Elizabeth Marshall Thomas has spent a lifetime observing other creatures and other cultures, from her own backyard to the African savannah. Her books have transported millions of readers into the hidden lives of animals--from dogs and cats to deer and lions. She's chronicled the daily lives of African tribes, and even imagined the lives of prehistoric humans. She illuminates unknown worlds like no other. Now, she opens the doors to her own.
Dreaming of Lions traces Thomas's life from her earliest days, including when, as a young woman in the 1950s, she and her family packed up and left for the Kalahari Desert to study the Ju/Wa Bushmen. The world's understanding of African tribal cultures has never been the same since. Nor has Thomas, as the experience taught her not only how to observe, but also how to navigate in male-dominated fields like anthropology and animal science and do what she cared about most: spending time with animals and people in wild places, and relishing the people and animals around her at home.

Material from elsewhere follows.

{"compound": "SrSb2S4", "space_group": "Cmcm", "method": "r²SCAN+rVV10", "electron band mass [m₀]": 0.25}
{"compound": "Cs2RbInO3 (cesium rubidium indium oxide)", "space_group": "C2/m", "method": "r²SCAN+rVV10", "electron band mass [m₀]": 0.43}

Readers join Thomas as she returns to Africa, after college and marriage, with her two young children, ending up in the turmoil leading to Idi Amin's bloody coup. She invites us into her family life, her writing, and her fascination with animals--from elephants in Namibia, to dogs in her kitchen, or cougars outside her New England farmhouse. She also recounts her personal struggles, writing about her own life with the same kind of fierce honesty that she applies to the world around her, and delivering a memoir that not only shares tremendous insights, but also provides tremendous inspiration.